### [EXERCISE DIRECTIONS]
List every date that appears in the forum thread about node connections, in the order they come up.

### [DOCUMENT SEGMENT]
══════

So if we can build a function into BU that takes 2 IP addresses and returns a number that loosely corresponds to the "distance" between these addresses (maybe some combination of IP to geo, IP bit distance, and ping time), we can use it to force our connection list to model an inverse exponential by dropping the node that causes our graph to deviate the most from the ideal. This will create a scaleless network, to the accuracy of our distance function.

But as a practical matter, it does make sense deviate from the ideal inverse exponential (i.e. special case) the situation where multiple connections are coming from the same IP address since these could be a Sybil attack. And sending the same data to these nodes has dubious value since they no doubt have a very fast connection between them.
 
  • Like
Reactions: solex

solex

Moderator
Staff member
Aug 22, 2015
1,558
4,693
Can we consider this improvement able to be logically bundled with either Xthin or Datastream Compression, or requiring a separate BUIP?
 

theZerg

Moderator
Staff member
Aug 28, 2015
1,012
2,327
seems like a bug fix to me -- and of course if anyone disagrees they can create a BUIP to give the change visibility...
 
  • Like
Reactions: solex and sickpig

Peter Tschipper

Active Member
Jan 8, 2016
254
357
@jl777 I like the idea of further ranking peers based on their activity, not necessarily disconnect them, but give them a low or lower priority in case a slot is needed. So a node that's just sitting there doing nothing for some period of time, maybe longer that the block download timeout, will still stay connected unless another node wants to connect.

══════

### [DATA UNDER STUDY]
First-principles data

PET-OMat-S (machine-learned potential) predicts that Ga3AlAs3Sb (P3m1) (+1.2% biaxial strain in the (10-10) plane) has a volume of 25.9 Å³ per atom.
PET-OMAD-S (machine-learned potential) gives CuPt-ordered InAlP2 (-4.5% biaxial strain in the (0001) plane) a volume of 21.4 Å³ per atom.
MACE-MPA-0 (machine-learned potential) predicts that SnSiO4 (I41md) has a volume of 10.3 Å³ per atom.
DFT (PBEsol) predicts that LaLuAl2O6 (R32) (+2.4% biaxial strain in the (0001) plane) has a volume of 10.7 Å³ per atom.
PET-OMat-S (machine-learned potential) gives In6As5Sb (P3m1, no. 156) (-1.5% biaxial strain in the (11-20) plane) a volume of 30.2 Å³ per atom.
PBE+D3(BJ) predicts that TaW2MoSe8 (Pmm2, no. 25) (-2% biaxial strain in the (010) plane) has a volume of 19.5 Å³ per atom.
r2SCAN meta-GGA predicts that AgCu2Sn (P-6m2, no. 187) (-1.6% biaxial strain in the (0001) plane) has a volume of 17.5 Å³ per atom.
DFT (PBEsol) predicts that SrCo2Ge2 (I4/mmm, no. 139) has a volume of 16.9 Å³ per atom.
PET-MAD-S 1.6 (machine-learned potential) gives Ba2SrTi3O9 (Pm) (+0.8% biaxial strain in the (001) plane) a volume of 12.7 Å³ per atom.
r2SCAN meta-GGA gives Al2AgCu (P-6m2, no. 187) a volume of 15.0 Å³ per atom.
r2SCAN meta-GGA predicts that spinel LiTi2O4 (Fd-3m) has a volume of 10.6 Å³ per atom. In experiments on it, the volume is 10.55 Å³/atom (diffraction).
MACE-MPA-0 (machine-learned potential) predicts that InGaO3 (Cm, no. 8) (+1.5% biaxial strain in the (100) plane) has a volume of 12.6 Å³ per atom. Experiment gives unstrained InGaO3 (P63/mmc) a volume of 11.42 Å³/atom (diffraction).
PET-OMat-S (machine-learned potential) predicts that TaWRu (P3m1, no. 156) has a volume of 16.3 Å³ per atom.
r2SCAN meta-GGA gives niobium arsenide (I41md, no. 109) a volume of 17.6 Å³ per atom. Measurements on NbAs (I41md) find a volume of 17.39 Å³/atom (diffraction).
DFT-LDA gives AuCu5Cl6 (P3m1, no. 156) a volume of 18.7 Å³ per atom.
MS2 gives potassium fluoride (Fm-3m, no. 225) a volume of 18.8 Å³ per atom. In experiments on KF (Fm-3m), the volume is 19.11 Å³/atom (diffraction).
r2SCAN+rVV10 gives Mo2S3Se (P3m1) a volume of 18.7 Å³ per atom.
PET-OMat-S (machine-learned potential) predicts that IrPtGeSi (Pmn21, no. 31) has a volume of 15.6 Å³ per atom.
PET-MAD-S 1.6 (machine-learned potential) predicts that CoNiSi4 (R-3m, no. 166) (-1.6% biaxial strain in the (0001) plane) has a volume of 12.4 Å³ per atom.
PET-OMAD-S (machine-learned potential) gives beta-tungsten diphosphide a volume of 14.5 Å³ per atom. In experiments on it, the volume is 14.64 Å³/atom (diffraction).
MACE-MPA-0+D3(BJ) (machine-learned potential) predicts that Hg4CdTe5 (Imm2, no. 44) has a volume of 35.3 Å³ per atom.
DFT (PBE) predicts that SrPbTi2O6 (P4mm, no. 99) (at 7.5 GPa) has a volume of 12.0 Å³ per atom.
PET-MAD-S 1.6+D3(BJ) (machine-learned potential) gives sellaite (magnesium fluoride) (-1% biaxial strain in the (001) plane) a volume of 10.6 Å³ per atom. In experiments on unstrained MgF2 (P42/mnm), the volume is 10.73 Å³/atom (diffraction).
DFT (PBE) predicts that Tl5AgSe3 (P-62m, no. 189) has a volume of 32.8 Å³ per atom.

══════

### [TASK RESULT]
Aug 22, 2015
Aug 28, 2015
Jan 8, 2016